Gay pride parades are not a factor influencing the course or severity of hurricanes. It is surprising - well, sickening, actually - how many people will assert that there is not sufficient evidence to support the claim that atmospheric CO2 contributions have an effect on such things as storm severity claim with absolute certainty that homosexual marriage does have an influence. Either way, just as it is not permissible in a court of law to declare as a defense, "God did it," it should not be taken as a legitimate argument in defense of or opposition to a matter of public policy.

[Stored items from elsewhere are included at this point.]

O 1.318 7.153 26.553
O 4.715 3.178 26.674
In 10.988 9.002 26.665
O 3.491 9.142 26.689

A periodic cell (Ga19HIn20O150Si35WZn20, charge +2), relaxed in HSE06:
246
Lattice="11 0 0 0 11 0 0 0 26.7144" pbc="T T T"
In 8.368 5.781 0.037
In 0.019 9.075 -0.002
Zn 9.017 1.195 0.183
O 6.966 1.478 0.164
Zn 10.711 3.557 0.593
O 7.218 3.983 0.558
O 6.684 6.934 0.686
Zn 5.853 0.141 0.847
O 6.797 9.486 0.889
O 9.759 10.583 0.942
Ga 2.56 10.579 1.041
Zn 2.735 7.652 1.118
O 9.809 7.865 1.265
Zn 2.356 2.638 1.687
O 3.992 6.358 1.686
O 4.238 0.054 1.775
O 9.524 2.432 1.764
O 1.523 9.204 1.76
O 0.989 4.128 2.01
O 1.647 0.909 2.118
O 9.06 5.395 2.054
In 8.543 9.245 2.177
Zn 10.759 6.571 2.283
Zn 10.596 0.78 2.37
In 7.923 3.514 2.572
In 5.772 6.719 2.568
O 3.511 3.406 2.968
O 1.513 6.875 2.96
In 2.895 5.337 3.158
O 6.626 2.104 3.384
O 7.491 7.737 3.436
Ga 4.572 10.377 3.478
O 8.996 10.826 3.489
Ga 1.675 8.64 3.577
O 6.793 5.162 3.685
In 0.103 3.656 3.807
Ga 8.508 6.07 3.79
O 3.557 8.868 3.752
O 6.355 10.281 3.851
Zn 4.828 2.511 4.033
Ga 7.481 0.71 4.227
Zn 1.942 0.838 4.16
O 0.212 1.69 4.26
O 9.177 4.081 4.375
O 4.495 6.369 4.377
O 10.085 6.775 4.379
O 3.866 0.729 4.523
O 0.902 10.046 4.543
Zn 10.106 0.211 5.13
O 1.547 4.695 5.103
Zn 6.89 8.746 5.143
Ga 5.744 5.275 5.378
Ga 3.754 7.797 5.431
O 8.537 1.356 5.623
O 4.575 3.781 5.58
O 1.825 7.857 5.552
In 0.294 6.381 6.012
O 5.015 9.1 6.052
Ga 2.811 3.732 6.164
O 6.694 6.824 6.204
O 8.257 9.631 6.215
O 2.442 1.925 6.424
In 8.966 3.263 6.359
Ga 1.066 9.525 6.365
O 7.031 4.302 6.489
In 4.285 0.175 6.572
O 6.08 1.083 6.619
O 10.998 0.037 6.907
O 4.04 6.654 6.939
O 9.584 5.314 7.026
O 2.605 10.104 7.192
Zn 7.814 0.389 7.293
Ga 0.905 1.547 7.372
Zn 6.177 2.823 7.439
O 10.81 2.98 7.405
Ga 7.805 5.863 7.359
O 10.879 8.393 7.412
Zn 5.494 7.856 7.544
Ga 9.065 8.874 7.63
O 2.83 4.243 7.931
O 1.042 6.119 8.088
O 8.096 2.299 8.218
Ga 2.995 6.102 8.32
Zn 10.917 4.577 8.434
O 8.382 7.371 8.426
O 4.231 0.797 8.785
O 8.42 10.104 8.911
Zn 3.335 2.716 8.987
O 7.4 5.201 9.124
Ga 0.701 7.787 9.101
O 1.649 1.443 9.185
O 5.363 3.192 9.215
O 2.591 7.858 9.205
In 2.69 10.401 9.199
O 5.462 8.494 9.291
O 4.276 5.969 9.803
Ga 8.727 2.723 9.867
Ga 5.781 4.859 9.949
Ga 8.874 6.199 9.893
O 0.716 9.616 9.956
Zn 9.912 10.473 10.129
O 9.767 4.359 10.186
In 5.534 1.374 10.32
O 10.485 7.144 10.336
O 9.961 1.443 10.436
In 7.12 8.946 10.433
Ga 4.113 7.807 10.524
H 3.412 4.821 10.585
Ga 0.75 1.611 10.762
O 3.191 3.881 10.788
O 3.517 9.836 11
O 7.437 2.231 11.167
O 8.037 7.086 11.281
O 6.211 10.731 11.364
O 3.807 1.711 11.687
O 6.097 4.872 11.727
O 8.834 9.715 11.66
O 5.577 8.085 11.905
In 1.663 9.341 11.883
O 1.083 3.007 12.004
Zn 10.717 4.484 11.995
O 2.87 7.566 12.02
O 0.929 0.392 12.121
In 7.859 0.49 12.431
In 9.733 7.835 12.385
W 3.163 3.124 12.592
Zn 6.7 3.425 12.848
In 4.655 9.761 12.776
In 6.727 6.491 12.855
O 10.741 6.085 12.97
In 3.127 5.956 13.289
O 4.589 3.523 13.458
O 0.333 8.822 13.485
In 0.328 1.679 13.649
O 6.588 1.69 13.705
O 7.907 4.717 13.807
O 2.632 9.948 13.82
O 9.351 0.687 13.873
O 10.234 3.439 13.89
O 8.263 7.532 13.964
O 5.11 6.51 14.214
O 2.305 2.583 14.315
O 5.818 10.354 14.298
Si 1.264 9.61 14.59
Zn 0.327 5.92 14.724
Si 9.015 4.066 14.765
Si 5.864 0.841 14.902
O 0.354 10.923 15.079
O 4.369 1.327 15.31
O 2.057 6.382 15.304
Si 9.682 10.9 15.256
O 8.932 9.514 15.419
Si 8.124 8.111 15.463
Si 3.267 2.415 15.711
O 8.28 3.029 15.725
Si 5.257 7.168 15.692
O 9.853 5.105 15.835
O 6.56 8.106 15.834
O 3.957 8.102 15.894
O 1.411 8.81 15.97
O 6.775 0.945 16.243
O 3.964 3.795 16.153
Si 2.466 7.627 16.287
O 9.379 0.811 16.528
O 8.833 7.269 16.64
Si 8.087 1.762 16.7
O 2.24 1.944 16.846
O 5.297 5.987 16.786
Si 4.742 4.581 17.342
Si 9.344 5.882 17.252
O 2.432 7.333 17.842
O 5.977 3.726 17.911
O 8.247 4.978 17.965
O 0.469 0.677 18.249
O 8.074 2.309 18.202
O 10.551 6.199 18.254
Si 1.744 1.685 18.369
O 3.713 4.802 18.545
Si 7.431 3.732 18.619
O 1.299 3.063 19.091
O 2.911 0.951 19.23
O 9.891 9.641 19.306
Si 2.561 7.812 19.382
O 3.049 9.332 19.538
Si 10.796 10.982 19.549
Si 10.867 6.488 19.844
O 1.113 7.492 20.001
Si 3.824 5.304 20.085
O 3.628 6.895 20.134
O 7.447 3.827 20.212
O 9.869 1.06 20.327
Si 2.642 10.719 20.269
Si 1.256 3.823 20.533
O 0.154 5.023 20.483
O 9.671 7.329 20.546
O 1.055 10.643 20.518
O 5.274 5.09 20.671
Si 9.304 8.908 20.672
O 2.684 4.495 20.876
O 7.714 9.001 20.986
Si 6.508 4.399 21.404
O 0.992 2.71 21.67
O 3.363 10.978 21.674
Si 9.387 0.545 21.789
O 9.867 9.946 21.843
O 7.771 0.502 21.869
O 5.625 9.894 22.205
Si 7.217 9.995 22.195
O 5.912 3.183 22.274
O 7.283 5.492 22.264
O 10.031 1.491 22.917
Si 4.401 10.694 22.871
Si 0.457 2.238 23.113
O 9.585 5.02 23.373
O 8.788 7.424 23.352
O 4.97 1.059 23.517
Si 8.229 5.905 23.503
Si 5.348 2.615 23.651
O 7.8 9.735 23.692
O 1.378 1.235 24.007
O 0.46 3.505 24.097
O 3.752 9.824 24.063
O 3.975 3.349 24.168
O 0.931 6.015 24.256
Si 10.763 4.903 24.443
Si 8.846 8.687 24.36
O 6.485 2.877 24.782
O 3.244 7.332 24.755
O 10.281 9.198 24.808
O 7.522 5.667 24.904
Si 3.976 8.711 25.21
Si 2.064 6.388 25.345
O 5.573 8.454 25.385
Si 1.186 1.323 25.622
Si 3.468 3.544 25.684
O 8.148 8.206 25.773
O 2.763 4.979 25.877
O 10.214 4.915 25.995
O 10.773 1.9 26.154
O 2.369 2.403 26.228
O 1.491 10.87 26.25
Si 6.356 2.938 26.394
O 1.337 7.186 26.549
Si 6.711 8.282 26.494
O 4.745 3.199 26.666
O 3.503 9.175 26.682

Relaxed point defects in Ga3NaLi2Mg6Te12 (I-42m)

Each is one defect in a periodic cell, named by the atoms that it adds and removes. Nearby atoms may have rearranged, and its site needn't be the most stable one. Unless it was free, the lattice is the bulk crystal's, which may come from another functional.

Li in place of one Te atom (Ga12Li9Mg24Na4Te47, charge +3), relaxed in r2SCAN+rVV10:
96
Lattice="0 13.0262 0 13.0262 0 0 3.2566 3.2566 -18.2732" pbc="T T T"
Ga 9.71 3.273 -18.262
Ga 3.272 9.715 -18.263
Na 13.202 13.203 -18.055
Na 6.332 6.333 -17.784
Te 11.266 11.269 -16.859
Te 11.279 4.816 -16.845
Te 8.321 8.321 -16.78
Te 4.817 11.281 -16.846
Te 15.208 15.202 -16.664
Te 14.862 8.224 -16.597
Te 8.216 14.861 -16.599
Mg 12.971 3.356 -15.276
Mg 9.837 6.57 -15.273
Mg 6.574 9.842 -15.273
Mg 12.987 9.815 -15.304
Mg 3.355 12.964 -15.272
Mg 9.818 12.996 -15.305
Li 3.728 3.718 -14.868
Mg 15.491 7.43 -13.994
Mg 7.421 15.479 -13.99
Te 8.002 5.108 -13.774
Te 11.552 8.029 -13.651
Te 5.101 8.053 -13.735
Te 14.583 11.521 -13.74
Te 8.032 11.562 -13.652
Te 11.523 14.592 -13.74
Te 14.552 4.861 -13.512
Te 4.851 14.545 -13.502
Li 9.963 3.52 -12.361
Li 9.78 9.782 -12.287
Li 3.495 9.982 -12.328
Ga 13.039 13.042 -12.226
Ga 12.931 6.472 -12.055
Ga 6.572 6.58 -12.117
Ga 6.474 12.932 -12.05
Li 3.222 3.228 -11.865
Te 14.694 8.1 -10.958
Te 8.105 14.701 -10.963
Te 11.468 11.47 -10.847
Te 5.008 5.011 -10.749
Te 8.142 8.132 -10.74
Te 14.528 14.525 -10.671
Te 11.443 4.957 -10.601
Te 4.968 11.445 -10.586
Mg 13.069 9.807 -9.281
Mg 9.806 13.071 -9.282
Mg 6.56 3.294 -9.2
Mg 3.293 6.56 -9.197
Mg 13.019 3.208 -9.072
Mg 9.737 6.574 -9.074
Mg 6.584 9.726 -9.073
Mg 3.211 13.02 -9.069
Te 4.85 1.727 -7.668
Te 1.725 4.849 -7.669
Te 11.402 8.264 -7.655
Te 8.266 11.399 -7.656
Te 11.265 1.676 -7.57
Te 8.188 4.831 -7.574
Te 4.831 8.188 -7.573
Te 1.677 11.265 -7.57
Ga 3.306 3.306 -6.23
Li 13.017 6.497 -6.193
Ga 9.819 9.818 -6.22
Li 6.497 13.016 -6.197
Ga 9.72 3.255 -6.132
Li 6.505 6.504 -6.074
Ga 3.256 9.721 -6.131
Si 10.653 11.94 42.313
Si 2.595 1.715 44.273
Si 7.967 1.715 44.273
Ge 3.909 3.76 44.272
Ge 9.28 3.76 44.272
Si 2.595 5.806 44.273
Si 7.967 5.806 44.273
Ge 3.909 7.852 44.272
Ge 9.28 7.852 44.272
Si 2.595 9.898 44.273
Si 7.967 9.898 44.273
Ge 3.909 11.944 44.272
Ge 9.28 11.944 44.272
Ge 1.224 1.717 46.23
Ge 6.595 1.717 46.23
Si 5.284 3.763 46.232
Si 10.656 3.763 46.232
Ge 1.224 5.809 46.23
Ge 6.595 5.809 46.23
Si 5.284 7.855 46.232
Si 10.656 7.855 46.232
Ge 1.224 9.901 46.23
Ge 6.595 9.901 46.23
Si 5.284 11.947 46.232
Si 10.656 11.947 46.232
Si 2.607 1.722 48.175
Si 7.978 1.722 48.175
Ge 3.89 3.768 48.164
Ge 9.262 3.768 48.164
Si 2.607 5.814 48.175
Si 7.978 5.814 48.175
Ge 3.89 7.86 48.164
Ge 9.262 7.86 48.164
Si 2.607 9.906 48.175
Si 7.978 9.906 48.175
Ge 3.89 11.952 48.164
Ge 9.262 11.952 48.164
H 1.711 1.723 49.371
H 7.083 1.723 49.371
H 4.801 3.77 49.404
H 10.173 3.77 49.404
H 1.711 5.815 49.371
H 7.083 5.815 49.371
H 4.801 7.862 49.404
H 10.173 7.862 49.404
H 1.711 9.907 49.371
H 7.083 9.907 49.371
H 4.801 11.954 49.404
H 10.173 11.954 49.404

The strained slab of F-43m SiGe(110) alone (Ge72H12Si72), relaxed in r2SCAN+rVV10:
156
Lattice="10.7429 0 0 0 12.2757 0 0 0 38.4" pbc="T T F"
Ge 1.439 1.694 7.681
Ge 6.81 1.695 7.681
Ge 1.438 5.786 7.681
Ge 6.81 5.787 7.681
Ge 1.438 9.878 7.681
Ge 6.811 9.878 7.681
Si 0.326 3.741 8.431
Si 5.697 3.741 8.431
Si 0.325 7.832 8.431
Si 5.697 7.833 8.431
Si 0.326 11.924 8.431
Si 5.698 11.924 8.431
Si 2.553 1.694 9.857
Si 7.925 1.694 9.857
Ge 3.871 3.74 9.925
Ge 9.243 3.74 9.925
Si 2.553 5.786 9.857
Si 7.925 5.786 9.856
Ge 3.872 7.832 9.925
Ge 9.243 7.832 9.926
Si 2.553 9.878 9.857
Si 7.924 9.878 9.857
Ge 3.872 11.924 9.925

Relaxed structures from a DFT study of dicobalt hexacarbonyl tert-butylacetylene adsorbed on amorphous Si3N4 with 4.3 NH2 and 4.3 NH per nm²

They can include metastable forms and reference structures, such as a clean host or a free molecule. Learned potentials proposed many of the starting structures, and made any amorphous part.

A slab (C12Co2H66N92O6Si62), relaxed in r2SCAN+rVV10 with the first 78 atoms held:
240
Lattice="14.8504 0 0 -0.2059 15.6823 0 0 0 33" pbc="T T F"
H 13.02 4.703 5
H 5.492 12.544 5
H 11.577 2.737 5.169
H 2.224 5.796 5.18
H 4.048 10.578 5.169
H 9.546 13.637 5.18
H 4.895 0.087 5.398
H 6.408 2.757 5.417
H 12.217 7.928 5.398
H 13.73 10.598 5.417
H 0.223 4.558 5.589
H 7.545 12.399 5.589
H 4.157 3.87 5.727
H 11.479 11.711 5.727
H 0.017 7.137 5.786
H 7.34 14.978 5.786
Si 12.192 3.86 5.898
Si 4.664 11.701 5.898
H 9.923 7.277 6.009
H 2.395 15.118 6.009
H 13.265 0.943 6.179
H 5.737 8.784 6.179
N 12.342 7.451 6.282
N 4.814 15.292 6.282
H 1.965 1.413 6.474
N 8.97 2.868 6.483
N 0.587 4.529 6.536
Si 2.178 5.07 6.478
H 9.287 9.254 6.474
N 1.441 10.709 6.483
N 7.909 12.37 6.536
Si 9.501 12.911 6.478
N 3.631 4.099 6.553
H 8.647 6.42 6.608
H 5.314 6.986 6.606
N 10.953 11.94 6.553
H 1.118 14.262 6.608
H 12.636 14.827 6.606
Si 7.124 2.7 6.714
N 10.98 4.927 6.706
Si 14.446 10.541 6.714
N 3.452 12.768 6.706
N 5.484 6.014 6.828
N 12.807 13.855 6.828
Si 10.975 6.671 6.867
Si 13.918 7.426 6.882
Si 3.447 14.512 6.867
Si 6.389 15.267 6.882
N 8.33 5.551 7.019
N 0.802 13.392 7.019
N 13.073 3.293 7.276
N 5.545 11.134 7.276
N 2.119 1.667 7.433
Si 9.514 4.366 7.401
N 9.441 9.508 7.433
Si 1.986 12.207 7.401
N 6.909 1.189 7.522
Si 13.011 1.568 7.501
N 14.232 9.03 7.522
Si 5.483 9.409 7.501
Si 4.238 5.205 7.707
Si 11.56 13.046 7.707
Si 14.318 4.451 7.774
Si 6.811 5.541 7.783
N 2.79 6.118 7.84
Si 6.79 12.292 7.774
Si 14.133 13.382 7.783
N 10.112 13.959 7.84
Si 9.845 1.893 7.914
N 6.641 3.792 7.904
Si 2.317 9.735 7.914
N 13.963 11.633 7.904
N 11.346 1.037 7.985
N 3.818 8.878 7.985
N 14.023 6.166 8.137
N 6.495 14.007 8.137
N 10.729 7.092 8.543
N 3.201 14.934 8.543
Si 3.139 1.027 8.628
N 14.388 1.169 8.559
Si 0.963 2.194 8.616
Si 10.461 8.867 8.628
N 6.859 9.009 8.562
Si 8.284 10.034 8.616
N 9.864 3.391 8.787
Si 2.901 7.545 8.838
N 2.329 11.233 8.787
Si 10.225 15.386 8.838
N 9.028 0.708 8.889
N 1.5 8.552 8.894
N 4.623 1.683 8.999
Si 5.543 3.095 9.039
N 0.452 3.792 8.993
N 11.945 9.525 9
Si 12.866 10.937 9.041
N 7.772 11.632 8.994
Si 7.383 1.084 9.216
Si 14.704 8.925 9.217
N 4.677 4.533 9.343
N 6.419 6.385 9.318
N 12 12.375 9.343
N 13.739 14.228 9.316
N 2.149 1.865 9.81
Si 13.797 6.344 9.823
N 9.47 9.707 9.808
Si 6.272 14.185 9.822
Si 14.512 0.033 9.895
Si 6.986 7.872 9.899
N 6.79 2.482 10.092
Si 11.019 6.258 10.101
N 14.116 10.325 10.095
Si 3.496 14.1 10.101
N 6.357 0.111 10.255
N 12.506 5.326 10.268
N 13.678 7.954 10.255
N 4.981 13.163 10.261
Si 2.653 11.255 10.448
Si 10.186 3.415 10.45
Si 5.72 5.366 10.513
N 3.517 7.369 10.459
Si 13.04 13.212 10.51
N 10.841 15.21 10.458
Si 4.929 1.016 10.616
Si 0.705 4.344 10.616
N 0.394 5.978 10.588
N 8.426 7.307 10.618
Si 12.246 8.852 10.617
Si 8.031 12.185 10.616
N 7.717 13.818 10.59
N 0.901 15.15 10.605
N 11.712 2.663 10.837
N 9.951 5.093 10.76
N 4.179 10.494 10.814
N 2.429 12.934 10.764
N 11.073 7.67 11.143
N 3.552 15.509 11.149
N 2.308 4.331 11.239
N 9.632 12.171 11.238
N 13.692 0.746 11.266
Si 11.94 0.947 11.277
Si 2.69 2.665 11.264
N 6.163 8.59 11.269
Si 4.412 8.784 11.272
Si 10.013 10.505 11.262
Si 12.739 3.987 11.398
N 7.161 4.748 11.38
Si 8.516 5.78 11.429
Si 5.211 11.809 11.369
N 14.485 12.596 11.373
Si 0.988 13.626 11.418
N 9.085 2.643 11.508
Si 7.448 3.063 11.541
Si 3.103 5.923 11.542
H 0.531 6.459 11.472
N 1.558 10.502 11.527
Si -0.083 10.912 11.543
Si 10.424 13.767 11.543
H 7.863 14.302 11.471
N 4.338 2.337 11.584
N 14.401 3.468 11.572
N 11.662 10.177 11.585
N 6.873 11.309 11.573
Si 2.139 0.12 11.833
Si 9.463 7.957 11.842
N 4.753 5.661 11.901
N 12.076 13.503 11.9
Si 14.69 1.889 12.222
H 9.499 2.071 12.236
Si 7.168 9.728 12.225
H 1.965 9.887 12.223
N 1.617 1.702 12.318
N 8.941 9.544 12.316
H 4.794 2.585 12.455
H 12.119 10.438 12.452
H 5.076 5.168 12.721
H 12.407 13.018 12.722
N 2.128 6.481 12.832
N 9.445 14.322 12.83
N 11.34 0.915 12.911
N 8.992 6.64 12.881
N 3.812 8.767 12.909
N 4.762 12.364 12.945
N 1.46 14.485 12.872
N 6.754 2.471 13.016
N 12.315 4.59 12.954
N 14.068 10.352 13.035
H 11.41 5.026 13.054
H 3.778 12.559 13.076
H 6.908 1.491 13.223
H 2.19 7.419 13.195
H 14.16 9.364 13.241
H 9.523 15.258 13.198
H 11.609 0.077 13.416
H 11.746 1.694 13.422
H 1.645 5.824 13.422
H 4.07 7.926 13.415
H 4.231 9.542 13.417
H 8.976 13.664 13.43
H 9.542 6.266 13.639
H 2.036 14.098 13.603
H 12.534 4.004 13.748
H 5.106 11.771 13.69
N 14.027 1.856 13.82
H 6.98 3.007 13.843
N 6.524 9.69 13.837
H 14.372 10.877 13.845
H 4.203 14.642 13.915
H 13.923 0.924 14.201
H 6.409 8.75 14.198
H 14.586 2.388 14.477
H 7.122 10.192 14.485
H 2.363 12.051 14.626
O 3.889 2.789 14.826
C 4.078 14.704 14.987
O 7.322 13.076 15.189
C 3.723 1.794 15.362
H 1.197 13.08 15.484
C 1.958 12.307 15.608
H 4.614 11.494 15.667
C 6.57 13.8 15.66
O 0.353 15.649 15.941
C 1.697 0.072 15.996
H 1.47 11.413 16.006
O 7.024 1.766 16.053
C 3.697 14.023 16.077
Co 3.422 0.249 16.221
C 6.485 0.761 16.157
Co 5.427 14.906 16.391
C 4.137 11.645 16.636
C 3.068 12.748 16.575
H 3.667 10.703 16.93
H 4.909 11.886 17.367
C 3.386 0.628 17.952
C 2.473 12.942 17.972
H 1.654 13.662 17.951
C 5.627 14.539 18.125
H 2.085 11.992 18.344
H 3.225 13.3 18.676
O 3.382 0.864 19.071
O 5.784 14.269 19.225

A slab (C12Co2H66N92O6Si62), relaxed in r2SCAN+rVV10 with the first 78 atoms held:
240
Lattice="14.8504 0 0 -0.2059 15.6823 0 0 0 33" pbc="T T F"
H 13.02 4.703 5
H 5.492 12.544 5
H 11.577 2.737 5.169
H 2.224 5.796 5.18
H 4.048 10.578 5.169
H 9.546 13.637 5.18
H 4.895 0.087 5.398
H 6.408 2.757 5.417
H 12.217 7.928 5.398
H 13.73 10.598 5.417
H 0.223 4.558 5.589
H 7.545 12.399 5.589
H 4.157 3.87 5.727
H 11.479 11.711 5.727
H 0.017 7.137 5.786
H 7.34 14.978 5.786
Si 12.192 3.86 5.898
Si 4.664 11.701 5.898
H 9.923 7.277 6.009
H 2.395 15.118 6.009
H 13.265 0.943 6.179
H 5.737 8.784 6.179
N 12.342 7.451 6.282
N 4.814 15.292 6.282
H 1.965 1.413 6.474
N 8.97 2.868 6.483
N 0.587 4.529 6.536
Si 2.178 5.07 6.478
H 9.287 9.254 6.474
N 1.441 10.709 6.483
N 7.909 12.37 6.536
Si 9.501 12.911 6.478
N 3.631 4.099 6.553
H 8.647 6.42 6.608
H 5.314 6.986 6.606
N 10.953 11.94 6.553
H 1.118 14.262 6.608
H 12.636 14.827 6.606
Si 7.124 2.7 6.714
N 10.98 4.927 6.706
Si 14.446 10.541 6.714
N 3.452 12.768 6.706
N 5.484 6.014 6.828
N 12.807 13.855 6.828
Si 10.975 6.671 6.867
Si 13.918 7.426 6.882
Si 3.447 14.512 6.867
Si 6.389 15.267 6.882
N 8.33 5.551 7.019
N 0.802 13.392 7.019
N 13.073 3.293 7.276
N 5.545 11.134 7.276
N 2.119 1.667 7.433
Si 9.514 4.366 7.401
N 9.441 9.508 7.433
Si 1.986 12.207 7.401
N 6.909 1.189 7.522
Si 13.011 1.568 7.501
N 14.232 9.03 7.522
Si 5.483 9.409 7.501
Si 4.238 5.205 7.707
Si 11.56 13.046 7.707
Si 14.318 4.451 7.774
Si 6.811 5.541 7.783
N 2.79 6.118 7.84
Si 6.79 12.292 7.774
Si 14.133 13.382 7.783
N 10.112 13.959 7.84
Si 9.845 1.893 7.914
N 6.641 3.792 7.904
Si 2.317 9.735 7.914
N 13.963 11.633 7.904
N 11.346 1.037 7.985
N 3.818 8.878 7.985
N 14.023 6.166 8.137
N 6.495 14.007 8.137
N 10.729 7.092 8.543
N 3.201 14.934 8.543
Si 3.139 1.027 8.628
N 14.388 1.168 8.559
Si 0.963 2.194 8.616
Si 10.461 8.867 8.628
N 6.859 9.011 8.56
Si 8.285 10.035 8.617
N 9.858 3.391 8.787
Si 2.902 7.545 8.838
N 2.336 11.232 8.787
Si 10.223 15.386 8.838
N 9.028 0.71 8.892
N 1.5 8.55 8.89
N 4.624 1.684 8.998
Si 5.543 3.096 9.04
N 0.448 3.791 8.997
N 11.945 9.524 9
Si 12.864 10.937 9.038
N 7.774 11.633 8.994
Si 7.381 1.084 9.217
Si 14.705 8.925 9.216
N 4.677 4.534 9.343
N 6.414 6.388 9.314
N 11.999 12.375 9.343
N 13.741 14.228 9.316
N 2.149 1.868 9.807
Si 13.801 6.343 9.823
N 9.473 9.707 9.809
Si 6.27 14.185 9.823
Si 14.514 0.033 9.896
Si 6.984 7.873 9.894
N 6.787 2.482 10.097
Si 11.024 6.257 10.102
N 14.111 10.323 10.092
Si 3.494 14.102 10.1
N 6.357 0.111 10.254
N 12.511 5.324 10.271
N 13.681 7.953 10.256
N 4.979 13.167 10.268
Si 10.181 3.413 10.448
Si 2.661 11.258 10.45

Relaxed point defects in Cu2BeSiTe4 (I-4)

Each is one defect in a periodic cell, named by the atoms that it adds and removes. Nearby atoms may have rearranged, and its site needn't be the most stable one. Unless it was free, the lattice is the bulk crystal's, which may come from another functional.

Te in place of one Si atom (Be6Cu12Si5Te25, charge +2), relaxed in r2SCAN+rVV10:
48
Lattice="2.932 -8.796 -5.7439 2.932 8.796 -5.7439 8.796 -2.932 5.7439" pbc="T T T"
Cu 5.838 -2.975 -8.711
Te 7.538 -1.602 -7.522
Te 4.225 1.536 -7.404
Te 4.365 -4.422 -7.224
Si 5.87 -5.847 -5.755
Cu 8.776 -2.935 -5.798
Si 11.692 -0.018 -5.78
Si 5.868 5.845 -5.756
Cu 2.911 -2.969 -5.7
Te 5.877 -0.059 -5.744
Te 4.452 -7.354 -4.283
Te 7.294 -4.345 -4.271
Te 13.126 -4.346 -4.282
Te 10.242 -1.49 -4.281
Te 4.458 4.317 -4.283
Te 7.421 1.692 -4.079
Te 4.256 -1.684 -4.01
Be 5.922 -8.765 -2.971
Cu 2.944 -5.85 -2.912
Cu 8.795 -5.842 -2.878
Be 11.65 -2.969 -2.938
Be 11.712 2.923 -2.874
Be 5.905 -2.99 -2.813
Cu 2.89 0.001 -2.788
Cu 8.788 0.021 -2.828
Be 5.843 2.984 -2.793
Te 10.304 -10.204 -1.492
Te 7.278 -7.364 -1.51
Te 4.434 -4.398 -1.472
Te 10.316 -4.374 -1.465
Te 7.301 -1.521 -1.46
Te 4.451 1.516 -1.461
Te 10.314 1.508 -1.452
Te 7.336 4.377 -1.481
Te 1.381 -1.538 -1.449
Cu 11.717 -11.713 0.001
Cu 5.922 -5.856 0.033
Si 8.836 -2.928 0.008
Cu 5.902 0.011 0.007
Cu 11.71 -0.032 0.009
Si 8.787 2.915 0.013
Te 4.387 -1.453 1.449
Te 10.161 -7.321 1.488
Te 7.402 -4.402 1.503
Te 10.222 -1.432 1.528
Te 7.376 1.433 1.512
Cu 5.887 -2.912 2.865
Be 8.804 0.019 2.885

These relationships of cause and effect (such as between hurricane severity and homosxual marriage) are material facts no different from the relationship between a bullet shot through the heart on the subsequent death of the victim. Let some shooter try to argue that the course of the bullet had nothing to do with his intent but, instead, was guided by a God to kill the accused for the crime of sodomy or for worshipping a false God. We will see how far that type of argument goes in a court of law. It should go no further in matters of public policy.

Even if we were to accept the claim that a requirement for secular arguments is only applicable to matters of material fact and not at all relevant at all to matters of value, we can come up with a huge list of material facts that need this application. We see around us far too many violations of this principle - and far too much need to return to the same secular standards for evidence we find in a court of law.

However, we can go further. The distinction between fact and value is not as sharp as some like to pretend. Many questions of value are, at the same time, matters of material fact that would also require a restriction to strictly secular arguments where those facts touch on matters of public policy.

I will have more to say on this in my next post.

2 comments:

Don said...

As you use the word "secular," it seems synonymous to "scientific." If you disagree, could you offer examples where they are different?

Alonzo Fyfe said...

Don

Well, definitions are fluid and there may be uses of these terms in which this is true.

However, generally speaking "history" is not considered a science. Yet, the facts that one are trying to determine in a trial have much to do with history. It is a question of "What happened the night of August 14 that produced a corpse."